Davies wrote the film and stars as Gein.

Growing up about 20 miles from Plainfield, Davies said his grandfather and the arresting sheriff were at one time best friends.

“He (his grandfather) was actually very close to all of the Waushara County deputies. My grandma knew and bought school supplies from Bernice Worden, the lady he (Gein) murdered just before his arrest. I’m not some outsider from LA or New York doing an exploitative film on this horrible man. The movie has been getting some really great laughs, and people really enjoy the original and parodied music, but our film is really a psychological treatise on how this man became a monster.”

The producers at DaviesRussell Studios, of Appleton, felt its variation of this often told tale would be singularly unique and very watchable.

Davies and business partner Steve Russell started the company in 2007, and Russell, who directed and co-produced, said their story does not glorify Gein or his actions, or demean his victims, but uses the music and dark comedy as a vehicle to tell the story with truth and a fair amount of accuracy.

“We know the subject matter is very controversial as evidenced by all of our national TV, radio and print coverage, but people really have to see the movie first and then decide for themselves,” he said.

It was about 15 years ago that Davies first thought about doing a film about Gein.

In March 2009, Davies started the screenplay and two months later, filming began.

The original premiere was on Jan. 2, 2010, at the University of Wisconsin-Fox Valley. “We had over 800 people,” he said.

In the last year, the movie has played at 40 different theaters in about nine different states, with more than 450 showings.

“We wanted to do a comedy-musical with no swear words, no nudity and implied violence. We were able to do it,” he said.

To get the showings, “screeners” were sent to theaters. Davies then followed up with numerous phone calls.

“About 98 percent of them loved it and wanted it,” he said. “It’s been neat. It’s been a ride. It’s become an opportunity now to be attached to more movies.”

Among them is the Western “Slade,” an upcoming project of Academy Awards winner Michael Blake (“Dances with Wolves”).

“He (Blake) saw it when it (the Ed Gein film) played in South Dakota,” Davies said. “We struck up a friendship. I flew out to Tucson to his ranch. He basically said I’m the lead in it (“Slade”).

Blake wrote “Slade” several years after “Dances with Wolves” and originally sold it for half a million. “It optioned back to him,” Davies said.

Kevin Costner, Russell Crowe and Viggo Mortensen were all slated to play the lead in “Slade,” but now Davies is set to.

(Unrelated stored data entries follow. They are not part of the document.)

{"compound": "Hg3Zn4Se7", "space_group": "R3", "method": "DFT (r2SCAN)", "remark": "without LO-TO splitting", "top zone-centre optical mode [1/cm]": 211}
{"compound": "fluorite-type SrBr2", "method": "HSE06+BSE", "index of refraction at 589 nm (excitons included)": 1.998}
{"compound": "MgZnHg4Se4Te2", "space_group": "Cm, no. 8", "system": "4 GPa", "method": "DFT (PBEsol)", "atomic volume [A^3/atom]": 27.0}
{"compound": "CoB", "space_group": "P-6m2, no. 187", "experiment": "CoB (Pnma): volume = 7.86 Å³/atom (diffraction)", "method": "DFT-LDA", "atomic volume [A^3/atom]": 7.9}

MACE-MPA-0 (machine-learned potential) predicts that a magnesium metagermanate ilmenite(10-11) slab (12.3 Å film) has a surface energy σ of 1.52 J/m2.
DFT (PBEsol) predicts that a neutral C vacancy in Nb2GaC [R3m] (28-atom cell) has a density of states N(E) averaged over approximately E_F ± 0.4 eV of 0.456 states/eV per atom.
rev-vdW-DF2 gives a neutral vacancy on the Pt sublattice (VPt) (site 3 of 3) in Pt5AgZn6 [Cmmm, No. 65] (36-atom cell) a density of states N(E) averaged over approximately E_F ± 0.4 eV of 0.232 states/eV per atom.
r2SCAN meta-GGA predicts that a neutral vacancy on the Ge sublattice (VGe) in SrRhGeSi2 [I4mm, No. 107] (25-atom cell, from the pure elements) has a defect formation energy of 1.51 eV.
1. CeUPo₄ in Imm2: r²SCAN+rVV10 calculated bandgap 0.00 eV
2. Cs₃HgCd₂Br₉ in P3̄m1: r²SCAN+rVV10 calculated bandgap 0.51 eV
3. MnV₄S₈ in C2/m: HSE06 calculated bandgap 1.10 eV
4. CrAsSe in Pca2₁: HSE06 calculated bandgap 1.49 eV
5. Sr₂AgBiO₆ in P2₁/c: HSE06 calculated bandgap 2.43 eV
6. BaAu₂BiAs in P2₁/m: r²SCAN+rVV10 calculated bandgap 0.00 eV
7. CaCd₂O₃ in P3̄m1: HSE06 calculated bandgap 2.33 eV
8. Ra₂N₂I in C2/c: r²SCAN+rVV10 calculated bandgap 0.00 eV
9. TlCr2PaO8 in C2/m: HSE06 calculated bandgap 2.05 eV
10. chalcopyrite AgGaTe₂: GW (G0W0@r²SCAN) calculated bandgap 1.41 eV; vs experiment: band gap 1.32 eV (chalcopyrite, 298 K, direct)
11. Na2AsS2 in C2/m: r2SCAN calculated bandgap 0.00 eV
12. CeCr2B6 in Immm: r2SCAN calculated bandgap 0.00 eV
13. Fr₂CuI₅ in Fmmm: r²SCAN+rVV10 calculated bandgap 1.15 eV
14. LiZrSbS₄ in Imma: r2SCAN calculated bandgap 0.60 eV
15. Mn₄SnSe₈ in R3̄m: r2SCAN calculated bandgap 0.00 eV
16. SrAl₂O₄ in P6₁22: r2SCAN calculated bandgap 4.64 eV; vs experiment: SrAl2O4 (P21): band gap 6.5 eV
17. Rb₂Cu₂Si₈O₁₉ in P2₁/m: r2SCAN calculated bandgap 2.20 eV
18. RhPt6Au in C2/m: HSE06 calculated bandgap 0.00 eV
19. Ca₇Al₁₀ in R3̄m: r2SCAN calculated bandgap 0.00 eV
20. Sr₃AlSb₃ in Pnma: r²SCAN+rVV10 calculated bandgap 0.54 eV; vs experiment: Sr3AlSb3 (Cmce): band gap 0.7 eV
21. Rb₂NaTl₃Br₆ in C2/m: HSE06 calculated bandgap 4.00 eV
22. CsAgFe₂Br₈ in P3̄: HSE06 calculated bandgap 2.48 eV
23. Tl3Bi2MnSe6 in C2/m: HSE06 calculated bandgap 0.00 eV
24. FeSb₄ in C222₁: r2SCAN calculated bandgap 0.45 eV
25. YMo₆Se₄S₄ in P1: r2SCAN calculated bandgap 0.00 eV
26. AcSCl in P2₁/c: HSE06 calculated bandgap 4.39 eV
27. Nb₂VW₃Mo₆ in Immm: r2SCAN calculated bandgap 0.00 eV
28. K₃Li₂CuF₈ in P3̄m1: HSE06 calculated bandgap 2.18 eV
29. CoO₂ in C2/m: HSE06 calculated bandgap 2.17 eV
30. MnRu₅Al₆ in Immm: r2SCAN calculated bandgap 0.00 eV
31. C₁₇H₂₀Br₂O in P2₁: HSE06 calculated bandgap 3.51 eV
32. Ti₂CoRhSb₂ in Pm: HSE06 calculated bandgap 1.09 eV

Computed values

At the DFT (LDA) level, the (100) face of CrP in I4$_1$md (d$_{slab}$ = 10.5 Å) shows a magnetization M of 0.35 μ_B/atom.
At the hybrid DFT (HSE06) level, a (010)-oriented slab of AuAg$_4$Sn (thickness ≈ 9 Å, indices referred to the ordered cell) shows a WF of 4.26 eV.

The goal, he says, is for filming to begin late this year or early in 2012. Filming will take place in South Dakota and New Mexico with “some very, very short scenes in Wisconsin,” he said.

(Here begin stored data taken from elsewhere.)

Simulation summary

Q: What does r²SCAN give for Cr2Ir3Rh3 (No. 187)?
A: The mean Bader effective charge QB of Cr is 1.07 e, the mean Bader effective charge QB of Rh is -0.23 e and the mean Bader effective charge QB of Ir is -0.48 e.

Task: estimate the r²SCAN+rVV10 result for ILuO4 (No. 29).
Answer: first-neighbor distance r(I–O) 1.83 Å and first-neighbor distance r(Lu–O) 2.17 Å

Q: What does r²SCAN+U shifted to the HSE06 gap give for BaF6MnSn (No. 143)?
A: The E_onset (direct absorption, α = 1/μm) is 5.45 eV, the calculated offset of the absorption onset above the band gap is 0.12 eV, the E_onset (direct absorption, α = 10/μm) is 5.88 eV, the direct absorption coefficient at 589 nm is 0.00 per μm and the ideal solar cell efficiency for a 0.5 μm thick absorber with direct absorption only is 0.0 %.

Q: What does r²SCAN+rVV10 give for Br8Hg2KPd (No. 2)?
A: The electron effective mass m* is 1.60 m_e.

Q: What does r²SCAN+rVV10 give for Cl8H2KRu (No. 2)?
A: The distance to the convex hull is 6 meV per atom, the cohesive energy is 2.87 eV/atom and the ρ_calc is 2.63 g/cm^3.

Task: estimate the r²SCAN+U+rVV10 result for Br4CdMn (No. 166).
Answer: first-neighbor distance r(Mn–Br) 2.71 Å and first-neighbor distance r(Cd–Br) 2.77 Å

Task: estimate the r²SCAN+U result for Na4O8VY3 (No. 12).
Answer: b-axis electron effective mass 2.6 m_e and me*[001] 5.8 m_e

Task: estimate the r²SCAN+U result for Ti2(SO4)3 (P-1).
Answer: electron effective mass m* 12.00 m_e

Task: estimate the r²SCAN result for Ag9Zr (No. 12).
Answer: spectral position of the reflectivity minimum 690 nm and reflectance at the dip 63 %

Q: What does r²SCAN give for CaF6Rb3 (No. 2)?
A: The E_VBM − E_VBM(opposite spin) is 0.03 eV and the spin splitting between the conduction band edges is 5.77 eV.

Q: What does r²SCAN give for AgBi2Pd5 (No. 139)?
A: The cell volume per atom is 18.1 Å3/atom.

Q: What does r²SCAN+U give for CuO6P2 (No. 15)?
A: The distance to the convex hull is 35 meV per atom and the ρ_calc is 2.84 g/cm^3.

Q: What does r²SCAN give for Ag2Sc3Zr (No. 123) (remark: metallic, and in good metals electrons carry most of the heat)?
A: The ratio of bulk to shear moduli (K/G) is 2.14, the longitudinal wave velocity is 4.78 km/s, the transverse sound velocity is 2.57 km/s, the average sound velocity is 2.87 km/s, the Debye temperature (ΘD) is 308 K and the minimum lattice thermal conductivity κ_min is 0.72 W/(m·K).

Q: What does r²SCAN give for P3PtSe4Y8 (No. 166)?
A: The calculated fundamental gap including spin–orbit effects is 0.00 eV.

Task: estimate the r²SCAN result for CaPdSi3Sr (No. 69).
Answer: plasma energy ħω_p 3.22 eV, rms band velocity at the Fermi level 5.16 ×10⁵ m/s, resistivity–mean free path product (ρλ) 25.6 ×10⁻¹⁶ Ω m², lowest free-carrier plasma energy 1.92 eV, plasma frequency along the direction where it is highest 3.96 eV and resistivity–mean free path product along the best axis 17.1 ×10⁻¹⁶ Ω m²

Q: What does r²SCAN give for Rh5Sr8 (No. 221)?
A: The shear modulus is 14.0 GPa, the Young's modulus E is 37.3 GPa, the ν is 0.34, the ρ_calc is 5.29 g/cm^3, the B is 37.8 GPa and the A^U is 2.6.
Calculated properties

At the HSE06@PBE level, ZrO₂ in No. 62 (P = 3 GPa) shows a calculated VBM–CBM gap of 6.23 eV. As measured, ZrO2 (phase not stated) at ambient pressure has a band gap of 5.7 eV (approximate). At the HSE level, Ag₃Ni₁₂Fe in No. 123 (remark: doubtful: the cells may be in different spin or electronic states, so their differences needn't come from the stated change) shows a total magnetic moment per atom of 0.75 μB/atom. At the SevenNet-l3i5+D3(BJ) (machine-learned potential) level, Ba₂SiSSe₃ in No. 11 shows an isotropic shear modulus μ (Hill approximation) of 10.40 GPa, a Hill Young's modulus E_H of 28.04 GPa, a VRH Poisson's ratio of 0.348, a polycrystalline longitudinal sound velocity of 3.078 km s⁻¹, a shear sound speed (polycrystalline) of 1.487 km s⁻¹ and a Debye temperature Θ_D from the average sound velocity of 162.3 K. At the PET-MAD-S 1.6 (machine-learned potential) level, SrGeF in No. 166 shows a stiffness matrix element C44 of 39.66 GPa, a VRH Poisson's ratio of 0.247, a polycrystalline longitudinal sound velocity of 4.773 km s⁻¹, a shear sound speed (polycrystalline) of 2.765 km s⁻¹ and a Debye temperature Θ_D from the average sound velocity of 332.4 K. According to PET-OMAD-S (machine-learned potential), ordered NiGe₀.₅Si₀.₅ in No. 11 ((001)-plane biaxial strain: +2%) has a strain energy of 6.971 meV/atom and a mean in-plane stress σ_∥ (positive = tensile) of 4.365 GPa. According to GGA-PBEsol, Cu₃Ni₄Co in No. 10 (+2% biaxial strain in (001), no Poisson relaxation) has a total magnetic moment per atom of 0.43 μB/atom. At the r²SCAN+D3(BJ) level, C₃₀H₁₂O₄ in No. 2 shows a volume of 9.5 A^3/atom. When C30H12O4 (P-1) is measured, the volume is 9.64 Å³/atom (100 K, diffraction). According to HSE, Bi₂Ge₂O₇ in No. 227 has a formation energy per atom of -1.43 eV per atom. According to vdW-DF3-opt1, Kr in No. 225 has a volume of 42.1 A^3/atom. According to revTPSS, CsLiHg4Bi2 in P3m1 has a density of states N(E) averaged over approximately E_F ± 0.2 eV of 0.299 states/eV per atom. At the GGA-PBEsol level, Bi₂BaS₆ in No. 162 (remark: doubtful: the gap is so narrow that the bands may be inverted) shows a CBM effective mass of 0.57 m0. At the r²SCAN level, VCr₂CdO₆ in No. 146 (R3 configuration, 12% heteroatomic pairs) shows a formation energy per atom of -2.20 eV per atom.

Computed values

At the MACE-MPA-0 (machine-learned potential) level, Mo5WFe2S8 in P1 shows a polycrystalline transverse sound velocity of 2.379 km s⁻¹ and a Debye temperature Θ$_D$ from the average sound velocity of 306.7 K.
According to PBEsol, Sr$_5$N$_2$Se$_2$ in C2/m, No. 12 has a polycrystalline transverse sound velocity of 2.255 km s⁻¹ and a Debye temperature Θ$_D$ from the average sound velocity of 254.3 K.
According to PET-OMat-S (machine-learned potential), ZrTiNbSb in I4/mmm, No. 139 has a polycrystalline transverse sound velocity of 2.490 km s⁻¹ and a Debye temperature Θ$_D$ from the average sound velocity of 307.0 K.
At the MACE-MPA-0 (machine-learned potential) level, Ba$_3$SrCu$_4$O$_8$ in Cm, No. 8 shows a polycrystalline transverse sound velocity of 2.551 km s⁻¹ and a Debye temperature Θ$_D$ from the average sound velocity of 333.8 K.
At the PET-OMat-S (machine-learned potential) level, Ti$_2$CoIrGe$_2$ in Pmc2$_1$, No. 26 shows a polycrystalline transverse sound velocity of 2.731 km s⁻¹ and a Debye temperature Θ$_D$ from the average sound velocity of 371.9 K.
Experiment gives CoGe (P213) a Debye temperature of 403 K (calorimetric, T^3 term of the low-temperature heat capacity). At the PBEsol level, cobalt monogermanide in R$\bar{3}$m, No. 166 shows a polycrystalline transverse sound velocity of 1.780 km s⁻¹ and a Debye temperature Θ$_D$ from the average sound velocity of 263.1 K.
According to PBEsol, Rb$_2$K$_2$Mg$_4$BiSb$_3$ in I4mm, No. 107 has a polycrystalline transverse sound velocity of 1.893 km s⁻¹ and a Debye temperature Θ$_D$ from the average sound velocity of 195.2 K.
According to SevenNet-0+D3(BJ) (machine-learned potential), BaSr$_3$N$_2$FBr in P2/m, No. 10 has a polycrystalline transverse sound velocity of 2.208 km s⁻¹ and a Debye temperature Θ$_D$ from the average sound velocity of 259.1 K.
According to PET-OMat-S (machine-learned potential), Sr$_4$Mg$_2$Bi$_3$P in Cm, No. 8 has a polycrystalline transverse sound velocity of 1.927 km s⁻¹ and a Debye temperature Θ$_D$ from the average sound velocity of 195.9 K.
According to PBEsol, Ti$_4$Rh$_4$AsP$_3$ in P$\bar{4}$3m, No. 215 has a polycrystalline transverse sound velocity of 3.051 km s⁻¹, a Debye temperature Θ$_D$ from the average sound velocity of 408.2 K and a directionally averaged hole effective mass (harmonic mean) of 0.599 mₑ.
At the SevenNet-l3i5 (machine-learned potential) level, Pd$_8$TeS in P$\bar{4}$, No. 81 shows a polycrystalline transverse sound velocity of 1.735 km s⁻¹ and a Debye temperature Θ$_D$ from the average sound velocity of 229.4 K.
At the r2SCAN level, Nb$_6$TeSe in Pm$\bar{3}$, No. 200 shows a polycrystalline transverse sound velocity of 3.100 km s⁻¹ and a Debye temperature Θ$_D$ from the average sound velocity of 395.3 K.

{"formula": "BaAg2GeSSe3", "sg": "P1", "case": "-1% uniaxial strain along [100]", "xc": "PBEsol", "remark": "without LO-TO splitting", "ω_max(Γ) [1/cm]": 365}
{"formula": "trigonal Ga₂AlPAs₂", "sg": "P3m1", "xc": "r2SCAN", "remark": "without LO-TO splitting", "ω_max(Γ) [1/cm]": 416}
{"formula": "Pb5S2Se2Te", "sg": "R3m", "xc": "r2SCAN", "remark": "without LO-TO splitting", "ω_max(Γ) [1/cm]": 221}
{"formula": "Zn5Se4Te", "sg": "R3m", "xc": "PBEsol", "remark": "without LO-TO splitting", "ω_max(Γ) [1/cm]": 238}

Simulation summary

| formula | symmetry | theory | result |
|---|---|---|---|
| Li3Ru2O6 | C2/m, no. 12 | r²SCAN | NN Ru–O separation 1.96 Å; NN Li–O separation 2.04 Å |
| Mg4Au3 | R-3m, no. 166 | r²SCAN | bandwidth of hyperbolic dispersion 0.00 eV; avg. Im ε_inter for λ from 800 to 2500 nm 46 |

Q: What does LDA give for a neutral V_{Ca} center (8-fold site) in Sn₃IrCa₃ (space group No. 2) (28-atom supercell, elemental reference states) (remark: doubtful: it includes the strain energy of another functional's geometry)?
A: The formation energy is 3.28 eV.

Q: What does r²SCAN-L give for a neutral Sn_{S} center in SnPbSSe (space group No. 10) (32-atom supercell, elemental reference states) (remark: doubtful: it includes the strain energy of another functional's geometry)?
A: The formation energy is 2.15 eV.

Task: estimate the r²SCAN+rVV10 result for a neutral Mn_{W} center in Mn₄CrW (space group No. 216) (24-atom supercell, elemental reference states) (remark: doubtful: the cells may differ in a second way, such as a distortion that only some of them made, so their differences needn't come from the stated change).
Answer: formation energy -1.10 eV

Task: estimate the SevenNet-l3i5 (machine-learned potential) result for a neutral P interstitial in Ni12P5 (space group P-1) (34-atom cell, P-rich).
Answer: formation energy 1.60 eV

DFT results

r²SCAN run on nickel aluminum silicide (Ni₃AlSi) in No. 12 finished: Ni 3d partial density of states at the Fermi level per eV per Ni atom = 0.47, Al 3p partial density of states at the Fermi level per eV per Al atom = 0.25, Si 3p partial density of states at the Fermi level per eV per Si atom = 0.24
r²SCAN run on Ta-Pd-Pt compound TaPdPt in No. 40 finished: Ta 5d partial density of states at the Fermi level per eV per Ta atom = 0.61, Pd 4d partial density of states at the Fermi level per eV per Pd atom = 0.11, Pt 5d partial density of states at the Fermi level per eV per Pt atom = 0.14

For Davies, a project like this is something he has been waiting for more than 20 years.

During his high school years, he had leads in the school’s musicals.

He said the late Gerald Knoepfel, who taught at Waupaca High School, was one of his biggest influences.

Davies said that during his senior year of high school, Knoepfel sat him down and said, “You’re fairly talented at this. You could maybe do this as a living.”

Davies double majored in political science and English at UW-La Crosse, and then worked and traveled, occasionally performing to keep it in his system.

Along with Knoepfel, Davies says his parents and grandparents were his biggest supporters.

“Neither Gerry or my mom got to see ‘Ed Gein.’ They both passed away before it premiered. I think both of them would have gotten a kick out of it,” Davies said.

He said it was nice to finish the theatrical showings in his hometown.

“I’m real blessed. I’m real fortunate with everything,” Davies said. “I have so many opportunities going ahead.”